*Exercise aim*
Go through the entries below. Copy each line in which "held" appears.

*Provided records*

Relaxed surfaces of CaS2Tl2 (R-3m)

Miller indices refer to the conventional cell with roughly a = 4.0 Å, c = 28.4 Å. A slab's termination, or an adsorbate's site, needn't be the most stable one. Unless it was free, the lattice is the bulk crystal's, which may come from another functional.

A (0001) slab (2 Ca, 4 S and 4 Tl atoms), relaxed in r2SCAN+rVV10:
10
Lattice="4.0527 0 0 -2.0264 3.5098 0 0 0 31.3246" pbc="T T F"
Tl 0 0 7.493
S 2.026 1.17 9.245
Ca 0 2.34 10.846
S 0 0 12.447
Tl 2.026 1.17 14.184
Tl 0 2.34 17.14
S 0 0 18.878
Ca 2.026 1.17 20.479
S 0 2.34 22.079
Tl 0 0 23.832
Relaxed surfaces of LaSiOs2 (Cmcm)

Miller indices refer to the conventional cell with roughly a = 4.3 Å, b = 16.4 Å, c = 4.3 Å. A slab's termination, or an adsorbate's site, needn't be the most stable one. Unless it was free, the lattice is the bulk crystal's, which may come from another functional.

A (010) slab (2 La, 4 Os and 2 Si atoms), relaxed in RPBE with the first 5 atoms held:
8
Lattice="4.2853 0 0 0 4.3687 0 0 0 22.8298" pbc="T T F"
Si 1.071 0 6.752
Os 3.214 0 7.715
Os 1.071 2.184 7.683
Si 3.214 2.184 8.875
La 1.071 0 10.188
Os 3.214 2.184 11.49
Os 1.071 2.184 12.545
La 3.214 0 13.624

A (010) slab (2 La, 4 Os and 2 Si atoms), relaxed in RPBE with the first 4 atoms held:
8
Lattice="4.2853 0 0 0 4.3687 0 0 0 22.8298" pbc="T T F"
La 3.214 0 6.743
Os 1.071 2.184 7.832
Os 3.214 2.184 8.896
La 1.071 0 10.142
Si 3.214 2.184 11.477
Os 3.214 0 12.627
Os 1.071 2.184 12.659
Si 1.071 0 13.588

A (010) slab with N added as an adsorbate (4 La, 1 N, 8 Os and 4 Si atoms), relaxed in RPBE with the first 10 atoms held:
17
Lattice="4.2853 4.3687 0 -4.2853 4.3687 0 0 0 22.8298" pbc="T T F"
Si -3.214 4.369 6.752
Si 1.071 4.369 6.752
Os 1.071 2.184 7.683
Os -1.071 4.369 7.715
Os 3.214 4.369 7.715
Os 1.071 6.553 7.683
Si -1.071 2.184 8.875
Si -1.071 6.553 8.875
La -3.214 4.369 10.188
La 1.071 4.369 10.188
Os -1.073 2.185 11.552
Os -1.073 6.553 11.552
Os 1.07 2.549 12.623
Os 1.07 6.189 12.623
N 1.07 4.369 13.436
La -1.325 4.369 13.722
La 3.465 4.369 13.724

A (010) slab with N added as an adsorbate (4 La, 1 N, 8 Os and 4 Si atoms), relaxed in RPBE with the first 10 atoms held:
17
Lattice="4.2853 4.3687 0 -4.2853 4.3687 0 0 0 22.8298" pbc="T T F"
Si -3.214 4.369 6.752
Si 1.071 4.369 6.752
Os 1.071 2.184 7.683
Os -1.071 4.369 7.715
Os 3.214 4.369 7.715
Os 1.071 6.553 7.683
Si -1.071 2.184 8.875
Si -1.071 6.553 8.875
La -3.214 4.369 10.188
La 1.071 4.369 10.188
Os -1.049 2.181 11.484
Os -1.092 6.55 11.484
Os 1.073 6.495 12.522
Os 1.072 2.108 12.638
La -1.09 4.328 13.69
La 3.236 4.33 13.692
N -3.211 5.409 14.145

A (010) slab (4 La, 8 Os and 4 Si atoms), relaxed in RPBE with the first 10 atoms held:
16
Lattice="4.2853 4.3687 0 -4.2853 4.3687 0 0 0 22.8298" pbc="T T F"
Si -3.214 4.369 6.752
Si 1.071 4.369 6.752
Os 1.071 2.184 7.683
Os -1.071 4.369 7.715
Os 3.214 4.369 7.715
Os 1.071 6.553 7.683
Si -1.071 2.184 8.875
Si -1.071 6.553 8.875
La -3.214 4.369 10.188
La 1.071 4.369 10.188
Os -1.073 2.185 11.492
Os -1.073 6.553 11.492
Os 1.07 2.173 12.545
Os 1.07 6.565 12.545
La -1.064 4.369 13.626
La 3.203 4.369 13.628
Relaxed structures: Fe

In pure Fe, every Fe atom was replaced by V, Ni or Mo. Each began in the structure of Fe, and the atoms and the lattice relaxed within its symmetry.

Fe (Im-3m), spin-polarized, relaxed in LDA (CP2K):
{"group": "Im-3m", "cell": {"a": 2.769}, "sites": [["Fe", "2a", 0, 0, 0]]}

V (Im-3m), relaxed in PW91 (GPAW):
{"group": "Im-3m", "cell": {"a": 2.999}, "sites": [["V", "2a", 0, 0, 0]]}

Ni (Im-3m), spin-polarized, unstable to distortion according to a learned potential, relaxed in PW91 (GPAW):
{"group": "Im-3m", "cell": {"a": 2.8}, "sites": [["Ni", "2a", 0, 0, 0]]}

*Finished task*
A (010) slab (2 La, 4 Os and 2 Si atoms), relaxed in RPBE with the first 5 atoms held:
A (010) slab (2 La, 4 Os and 2 Si atoms), relaxed in RPBE with the first 4 atoms held:
A (010) slab with N added as an adsorbate (4 La, 1 N, 8 Os and 4 Si atoms), relaxed in RPBE with the first 10 atoms held:
A (010) slab with N added as an adsorbate (4 La, 1 N, 8 Os and 4 Si atoms), relaxed in RPBE with the first 10 atoms held:
A (010) slab (4 La, 8 Os and 4 Si atoms), relaxed in RPBE with the first 10 atoms held:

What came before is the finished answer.